Bush was telling the exact truth about the electricity, while what Allawi said about security cannot be proved or contradicted that easily. Still there’s a lot of truth in his statement, and I mean when was the last time you heard in the news about Duhok, Samawa, Diwanyia, Kerbela, Irbil, Ammarah, Kut, Hilla and generally governerates out of the so-called Sunni triangle? Even in that area it’s not as gloomy as it’s portrayed by the MSM, as there are of course few towns that suffer terrible security situation, but even in governerates like Anbar, have you heard the words Rawa, Haditha, Ana, Rutba or Heet lately? Well these are all large cities in Anbar that seem to be not having any serious problems regarding security otherwise we’d hear them mentioned at least once a week as the MSM is not missing to report even ordinary crimes that have no political meaning what so ever! Still Allawi wasn’t painting a rosy picture, as he made it clear that the task is a very difficult one and Iraq need all the help she can get to succeed in it.

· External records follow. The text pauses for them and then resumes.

Formula & Space group & Theory & Result \\
\hline
Sc3Ta2TiN6 & C2/m & ML-r2SCAN meta-GGA & reflectance (450 nm) 42.2 % \\
Zn5Ca6Si & Cmmm & ML-r2SCAN meta-GGA & permittivity at 633 nm (ε1) -5.6 \\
ML estimates for possibly hypothetical materials (not first-principles results).

ML-DFT-HSE06 predicts that Ba3 Ge1 O5 (#140) has a high-frequency relative permittivity of 3.49.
Zn(0001) on MoN-ended MoN(11−20) (δ-MoN structure); ML-r²SCAN+rVV10 (remark: this method failed a lab check); work of separation 2.1 J/m²
Hg$_{2}$CdTe$_{2}$Se in Cmc2$_{1}$, No. 36; ML-r²SCAN; shear modulus 14 GPa
(301)-oriented Ce$_{5}$CO$_{4}$ surface in I4/m, No. 87; ML-r²SCAN; work function 2.2 eV
LaMg$_{9}$In$_{3}$Ni$_{6}$ in Pc, No. 7; ML-r²SCAN; formation energy -0.2 eV/atom
InGaAs (In content 81.25%)/In$_{0.125}$Ga$_{0.875}$As$_{0.1875}$Sb$_{0.8125}$ heterostructure on a (001) MgS$_{0.3125}$Te$_{0.6875}$ substrate; ML-HSE06+SOC (remark: this method failed a lab check); hole barrier from the first layer into the second -0.4 eV
TaO(SbO4) in Pnma; ML-HSE06; static dielectric constant 16
Cs$_{2}$Li$_{4}$O$_{3}$ in I4/mmm, No. 139; ML-r²SCAN; estimated band gap 3.0 eV
Bi2Sn2Se5 in P-3m1, neutral Se vacancy, Se-rich; ML-r²SCAN+rVV10; formation energy 1.8 eV
Mg$_{5}$In$_{9}$Ga$_{12}$CuPt$_{5}$ in Pm, No. 6; ML-r²SCAN; phonon-limited resistivity at 300 K 26 μΩ cm
(331)-oriented Pb$_{2}$Pd$_{2}$O$_{7}$ surface in Fd$\bar{3}$m, No. 227; ML-r²SCAN; work function 5.6 eV
a-Al$_{0.64}$C$_{0.26}$O$_{0.1}$ (density 2.331 g/cm³); ML-r²SCAN+rVV10 (remark: a learned potential made the glass); Young's modulus 157 GPa
amorphous Hf68Y17Sr15 oxynitride with 19% N; ML-r²SCAN+rVV10 (remark: a learned potential made the glass); Young's modulus 122 GPa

Task: estimate the ML-r2SCAN+rVV10 result for Bi6La6Sb [P1, No. 1].
Answer: interband ε2 (1 eV) 12.3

Estimates, from a fitted model

Columns: ML-estimated bandgap [eV]; ML-estimated atomic volume Ω [Å³]; ML-estimated Debye temperature [kelvins]
Cs2Ge3HgS8 is 2.92 28.0 180
cubic Fe$_{0.25}$Hg$_{0.75}$Cr$_{2}$Se$_{4}$ (#227) is 0.72 21.7 210
Na$_{4}$Se$_{15}$Zr$_{3}$ is 1.71 25.2 200
SmZnP$_{0.1}$As$_{0.9}$O is 1.89 17.91 320
CoBrCl is 3.66 23.6 170
K$_{0.07}$Cs$_{0.93}$Cl is 8.01 36.2 170
Eu3Sm4S9 is 1.63 24.7 270
FeCl$_{2.82}$Br$_{0.18}$ is 2.13 23.7 210
Ba$_{5}$Ga$_{3}$Se$_{0.4}$O$_{8.6}$F is 3.94 17.68 310
trigonal HfS$_{1.91}$Te$_{0.09}$ (#164) is 1.58 22.9 230
HfGa2GeS6 (Fdd2) is 2.13 22.5 250
NdFe4F12 (Im-3) is 3.37 12.74 370
KCa2BCl1.96Br0.04O3 is 6.79 20.4 310
Al$_{0.4}$Ga$_{0.6}$As is 1.94 22.6 350
AsCd$_{4}$InS$_{10}$Zn$_{2}$ is 2.44 23.0 240
Ba2GdInTe4.8O0.2 is 1.43 35.0 170
BeCe$_{6}$F$_{14}$S$_{3}$ is 3.55 15.35 340
Cd$_{0.7}$Zn$_{0.3}$S is 2.68 23.4 250
Al$_{2}$BaSe$_{4}$ is 4.19 28.5 230
CaF$_{6}$LiSc is 9.80 12.14 470
Na$_{2}$Se$_{4}$SiZn is 3.00 23.8 220
SrMgGe1.7Si0.3O6 is 5.27 12.61 470
LiTe$_{2}$V is 0.33 22.3 210
orthorhombic ordered Ba$_{0.75}$Ca$_{0.25}$O (#61) is 4.39 19.47 310
KLuO$_{6}$Ti$_{2}$ is 3.27 11.72 530
Sb$_{1.2}$Ga$_{0.8}$O$_{3}$ is 3.52 15.06 300
ZnIn$_{2}$Se$_{2.84}$Te$_{1.16}$ is 1.73 28.6 200
Ca$_{2}$O$_{15}$P$_{2}$Se$_{3}$ is 5.25 13.31 380
Ca$_{2}$Co$_{2}$LiN$_{3}$ is 0.68 13.91 430
Ge$_{0.2}$Sn$_{0.8}$Se is 0.90 26.1 190
Fe$_{2}$I$_{5}$Pb$_{4}$S$_{4}$ is 1.44 30.2 130
Cs$_{2}$MgSe$_{8}$Si$_{3}$ is 2.90 30.3 160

Allawi’s speech was articulate, impressive and honest and most Iraqis I talked to lately share the same opinion with me, but much more impressive was the reaction of all members of the congress who were there. That was the American people there, the whole American nation not just republicans, standing and cheering not Allawi but what he stood for; IRAQ. They were showing support and friendship to Iraq not Allawi and that was a rare moment in history where the two nations Iraq and America stood as equal friends, no actually it was more like family as one American friend described. Insulting Allawi and Bush and the whole speech, speaking so harshly of that unique moment is an insult not to Bush or Allawi but to both the Iraqi and American nations, and yes that goes for everyone did that.

Riverbend is disgusted with Allawi’s 9 “thank you” to America, and I want to say that you and I should thank God and America 9 million times and we would still be in debt. Just think whether you could’ve happened to you had you posted similar thoughts about any Iraq politician before the war. Oh but you weren’t posting before the war, nor did any other Iraqi, and I wonder why!

I’ll never stop telling what I believe is the truth and won’t stop fighting for that regardless of all the silly accusations and even threats sometimes. I’m not pro-Bush and I’m not pro-Allawi but I stand firmly with the new Iraq and with America. Iraq has run out of “historical leaders” and I guess there must be some people who still miss that time but they shouldn’t feel that bitter, as one can always visit one of our brother Arab and Muslim nations to remember the “good old days” that we, the vast majority of Iraqis are ready to give our lives to make sure they won’t be repeated.